Jonathan Cameron Dec. 16, 2024, 10:44 a.m. UTC | #1
On Thu, 12 Dec 2024 14:27:28 +0000
Karolina Stolarek <karolina.stolarek@oracle.com> wrote:

> TL;DR
> ====
> 
> We are getting multiple reports about excessive logging of Correctable
> Errors with no clear common root cause. As these errors are already
> corrected by hardware, it makes sense to limit them. Introduce
> a ratelimit state definition to pci_dev to control the number of
> messages reported by a Root Port within a specified time interval.
> The series adds other improvements in the area, as outlined in the
> Proposal section.

Hi Karolina,

Just to check, this doesn't affect tracepoints?   From a quick read
of the patches they look like they will still be triggered so monitoring
tools will see the correctable errors.  That's definitely the right
option even if we limit prints to the kernel log.

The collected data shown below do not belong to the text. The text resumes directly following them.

Compound  Space group  System  Theory  Remark  Result
pristine Ru(0001)  -  surface Ru atom (bonded to 9 Ru, and to C of the adsorbate; 0.1 Å above the adsorbate-free surface's top heavy atom; one of 2 alike) beside intact adsorbed W(CO)6, coverage = 0.99/nm2  RPBE ΔSCF on r2SCAN+rVV10 geometries  its lab check passed, but had no case like this; at best metastable, as a reacted form is lower  binding energy of the Ru 3d5/2 photoemission line (zero at the Fermi level, calibrated using one measured line) 279.70 eV; Ru 3d5/2 chemical shift referenced to the substrate's own Ru 3d5/2 line -0.30 eV
C vacancy near the interface of SiO2 on 4H-SiC(1-100)  -  5.6 Å into the 4H-SiC from interface 1, at a site bonded to 4 Si, Fermi level at the VBM of 4H-SiC, against graphite  DFT-r2SCAN  one site in one model; not converged with the cell's size; an unsure charge correction; not checked against measurements  ΔHf (q = -2) 8.51 eV; ΔHf (q = -3) 10.55 eV; ΔHf (q = -4) 12.82 eV
non-crystalline TiO2 with 4.1 surface OH groups per square nanometer  -  reaction O-H* + Ti(NMe2)4 → O-Ti(NMe2)3* + HNMe2 (Ti(NMe2)4 = tetrakis(dimethylamido)titanium) at a full inhibitor layer of acetic acid (bound by AcOH + OH* → C2H3O2* + H2O; 4.1 per nm²), less one molecule per cell,, surface cell area 1.46 nm², p = 10 Pa  transition-state theory on HSE06-D3(BJ)//r2SCAN+rVV10  not checked against measurements; from a constrained structure, not a true saddle; one patch of a glass that a learned potential made; with estimated vibrations  log10 of the site-normalized net reaction rate in s⁻¹ at 150 °C, with competing channels neglected 1.0; log10 of the site-normalized net reaction rate in s⁻¹ at 250 °C, with competing channels neglected -0.6; log10 of the site-normalized net reaction rate in s⁻¹ at 350 °C, with competing channels neglected -1.7
Ca-Hf co-doped wurtzite AlN with 16.7% Ca and 16.7% Hf on the cation sites  -  (0001) film, equibiaxial strain +1%, one SQS realization, cell contents Al32Ca8Hf8N48  DFT-PBEsol  not checked against measurements  longitudinal bulk acoustic wave velocity along the c axis, open circuit 6.93 km s⁻¹
single oxygen vacancy with 2 extra H near the amorphous SiO2/amorphous InGaZnO4 heterointerface (model 2)  -  a-InGaZnO4 side of interface 1, d = 6.6 Å  DFT-HSE06  one site in one model; the passivant doesn't stay bonded at the defect  net spin moment, q = +4 0.00 μ_B
the aqueous cleavage of the Si-O bond of Si(OSi(OH)3)2F-OSi(OH)3 (a cluster model of SiO2) by F⁻  -  3 further explicit waters, etchant at 1 mol/L, associative path  ωB97M-V/C-PCM//B3LYP-D4  this method missed its lab check; in ωB97M-V/SMD it lies below a neighboring minimum, so is no barrier from that side  Gibbs free energy change at 25 °C from the separated reactants to transition state 1 (Si-F bond-forming step) 10.4 kJ/mol
gas-phase reaction Al(CH3CH(CH3)O)(CH3)2 + cyclo[OSiH2OSiH2OSiH2OSiH2] → Al(OSiH2OSiH2OSiH2OSiH2OCH(CH3)2)(CH3)2  -  second reactant: a molecular model of a siloxane ring of four Si; surface modeled: silica  ωB97X-D3(BJ)  the new group bends back onto the metal, which a surface may not allow; the bond is only partly broken in the product  Al···O separation in the product after cleavage of this bond 1.95 Å; product Mayer bond order for the broken aluminum–oxygen bond 0.45; new Al–O bond length in the product 1.77 Å; MBO of the newly formed Al–O bond in the product 0.83; new Si–O bond length in the product 1.70 Å; MBO of the newly formed Si–O bond in the product 0.90
amorphous Si3N4  -  reaction Si-N + HF → Si-F + H-N of one molecule with one Si-N bond, at one 1.74 Å bond picked as typical, with the attacked Si bonded to 4 N, and the leaving N to 3 Si at angles of 93° and 145° to the bond  r2SCAN+rVV10  a learned potential made the glass; the molecule splits at another bond first; the attacked bond doesn't fully break  ZPE correction to ΔE_rxn (relative to the separated gas molecule and glass) 0.13 eV
CCCC adsorbed on Ir(211)  -  -  rev-vdW-DF2  this method missed its lab check  E_form using CH4 gas and H2 gas as references 5.88 eV
Si dangling bond back-bonded to three Si atoms near the interface of a Si(001)/SiO2/La-doped HfO2 stack  -  at a depth of 0.7 Å in Si, measured from interface 1 between its upper (001) face and SiO2  DFT-r2SCAN  one site in one model; the same calculation in HSE06 failed its lab check  effective correlation energy U_eff at charge state 0 0.74 eV
solid Al(C3H9As)Br3 (C3H9As has SMILES C[As](C)C)  -  hypothetical molecular crystal isostructural with its gallium counterpart, space group P21/m, 2 formula units per primitive cell  r2SCAN+rVV10//rev-vdW-DF2  the same calculation in rev-vdW-DF2 missed its lab check on differences between like compounds; melting and decomposition are ignored  base-10 logarithm of the vapor pressure in Pa at 25 °C -1.9; base-10 logarithm of the vapor pressure in Pa at 75 °C 0.6; base-10 logarithm of the vapor pressure in Pa at 125 °C 2.5; base-10 logarithm of the vapor pressure in Pa at 175 °C 3.9; sublimation temperature at 1 Torr vapor pressure 387 K
clean monoclinic WO3(001)  -  ordered monolayer of the alcohol C18H38O (R-OH → RO* + H*, R = octadecyl, H* on a surface anion), areal density 3.69 nm⁻², 2-molecule supercell  BEEF-vdW on rev-vdW-DF2 geometries  not checked against measurements; protons moved, so the layer isn't quite the equation's product  SAM formation energy per molecule vs the unfunctionalized surface and gas-phase precursor (negative if exothermic) -2.01 eV
rutile TiO2 with 4 interstitial H and 1 Ti vacancy in 8 formula units  -  lowest-energy config. found, stress = 0, SG P1, ideal rutile axes, a ≤ b  PBEsol on r2SCAN+rVV10 geometries  not checked against measurements  mean Ti Born charge Z* parallel to a 5.63 e; average Ti Born charge Z* parallel to b 5.63 e; average Born effective charge of Ti along the c axis 6.69 e; mean O Born charge Z* parallel to a -2.65 e; average O Born charge Z* parallel to b -2.66 e; average Born effective charge of O along the c axis -3.09 e
methylated amorphous SiO2 (a model of SiOCH), with 2.8 Si-CH3 and 1.4 OH per nm², carrying the product of O-H* + Ru(EtCp)(dmpd) → O-Ru(EtCp)* + Hdmpd  -  reaction Ru(EtCp)* + H2 → RuH* + EtCpH, lateral cell area: 1.45 nm²  r2SCAN+rVV10  not checked against measurements; a structure isn't fully relaxed; one patch of a glass that a learned potential made; the precursor's own reaction is doubtful; the slab may have a lower form  E(separated products) − E(separated reactants) 3.70 eV
the aqueous oxidation of the Ge-Si bond of GeH2(SiH3)-SiH3 (a cluster model of SiGe) by H2SO5  -  3 further explicit waters, etchant at 1 mol/L, its parts already together, one-step oxidation  r2SCAN-D4/SMD//B3LYP-D4  this method missed its lab check  G(reactant complex) − G(separated reactants) at 25 °C 32.0 kJ/mol; Gibbs energy of the transition state relative to the separated reactants (Ge-O forms, Si-O forms, Ge-Si breaks, O-O breaks and 2 H transfers, 25 °C) 78.2 kJ/mol; ΔG(separated reactants → product complex) at 25 °C -401.4 kJ/mol
Sc3Ni4Si4  Immm  r2SCAN structure, axes a < b < c  DFT-HSE06  -  ballistic conductance per unit area across the (111) plane 0.313 ×10¹⁵ S/m²
the gas-phase reaction MoH2Cp2 + cyclo[OSiH2OSiH2OSiH2OSiH2] → MoH(OSiH2OSiH2OSiH2OSiH3)Cp2  -  second reactant: a molecular model of a siloxane ring of four Si; surface modeled: silica  PBE0-D3(BJ)//ωB97X-D3(BJ)  not checked against measurements  enthalpy change of the reaction at 298 K 90.5 kJ/mol
the aqueous equilibrium [CoCl2(H2O)4] ⇌ [CoCl2(OH)(H2O)2]⁻ + H2O + H⁺  -  -  PBE0-D3(BJ)/SMD//B3LYP-D4 with 12 explicit outer waters  the same calculation in ωB97M-V/SMD missed its lab check; the method's mean absolute error on like measurements is 2.2 log units  acid dissociation constant (pKa) at 25 °C 6.5
a-InGaZnO4 at a low density of 4.75 g/cm³  -  O atom (bonded to 2 In, 1 Ga and 1 Zn at 1.87 to 2.39 Å), no defects, quench #7  LAK on r2SCAN geometries  such values missed their lab check; a learned potential made the glass  ¹⁷O QCC (C_Q) 4.04 MHz
an isolated pair of neutral Ru and Tl atoms  -  lowest electronic state found, relative to the separate atoms  scalar-relativistic ωB97M-V  not checked against measurements; lacks spin-orbit coupling, which matters here  pair interaction energy at an interatomic distance of 1.1 Å 186.5 eV; pair interaction energy at an interatomic distance of 1.2 Å 122.3 eV; pair interaction energy at an interatomic distance of 1.3 Å 80.54 eV; pair interaction energy at an interatomic distance of 1.4 Å 53.04 eV; pair interaction energy at an interatomic distance of 1.5 Å 34.76 eV; pair interaction energy at an interatomic distance of 1.6 Å 22.51 eV
gaseous MoOCl(NMe2)⁻  -  doublet, anion of: chloro(dimethylamido)oxomolybdenum  ωB97X-D3(BJ)  -  vibrational zero-point energy 2.307 eV
bare W(110) surface  -  reaction HfI4 → HfI3* + I* at a full inhibitor layer of aniline (bound by aniline → C6H6N* + ½ H2; 2.0 per nm²), less one molecule per cell,, surface cell area 1.48 nm², p = 10 Pa  transition-state theory on r2SCAN+rVV10  not checked against measurements; from a constrained structure, not a true saddle; the product can fall back, so it assumes a further step that takes 1 s; with estimated vibrations  log10 of the site-normalized net reaction rate in s⁻¹ at 150 °C, with competing channels neglected 2.6; log10 of the site-normalized net reaction rate in s⁻¹ at 250 °C, with competing channels neglected 2.2; log10 of the site-normalized net reaction rate in s⁻¹ at 350 °C, with competing channels neglected 2.0
dissociation of cyclo[CCHCHCHCH]* into cyclo[CCCHCHCH]* and H* on the Si-terminated PtSi(011) surface (axes b < a < c)  -  -  RPBE//rev-vdW-DF2  -  forward barrier Ea,fwd, referenced to the adsorbed reactant 1.26 eV
reaction Rh(acac)* + H* → Rh* + Hacac* on Rh(111)  -  Hacac: acetylacetone (enol), acac: acetylacetonate  harmonic transition-state theory on optB88-vdW//rev-vdW-DF2  the same calculation in rev-vdW-DF2 missed its lab check on barriers; the saddle is only one stage's, and another may be higher; DFT didn't follow the whole path  log10(kf/s⁻¹) at 200 °C, per site at unit coverages 1.1; log10(kf/s⁻¹) at 300 °C, per site at unit coverages 3.1; log10(kf/s⁻¹) at 400 °C, per site at unit coverages 4.6; lg(k_rev/s⁻¹) at 300 °C, site-normalised, unit coverages 8.5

Assuming I read it right, change the series title to make it clear this
is just the prints to the kernel log that you are touching.

Thanks,

Jonathan
Karolina Stolarek Dec. 17, 2024, 8:34 a.m. UTC | #2
Hi Jonathan,

Many thanks for taking a look at the patches.

On 16/12/2024 11:44, Jonathan Cameron wrote:
> 
> Hi Karolina,
> 
> Just to check, this doesn't affect tracepoints?   From a quick read
> of the patches they look like they will still be triggered so monitoring
> tools will see the correctable errors.  That's definitely the right
> option even if we limit prints to the kernel log.

The tracing seems to be working -- rasdaemon recorded every correctable
error despite that we didn't print all of them to the kernel log.

> Assuming I read it right, change the series title to make it clear this
> is just the prints to the kernel log that you are touching.

OK, will do that in the next version.

All the best,
Karolina

> 
> Thanks,
> 
> Jonathan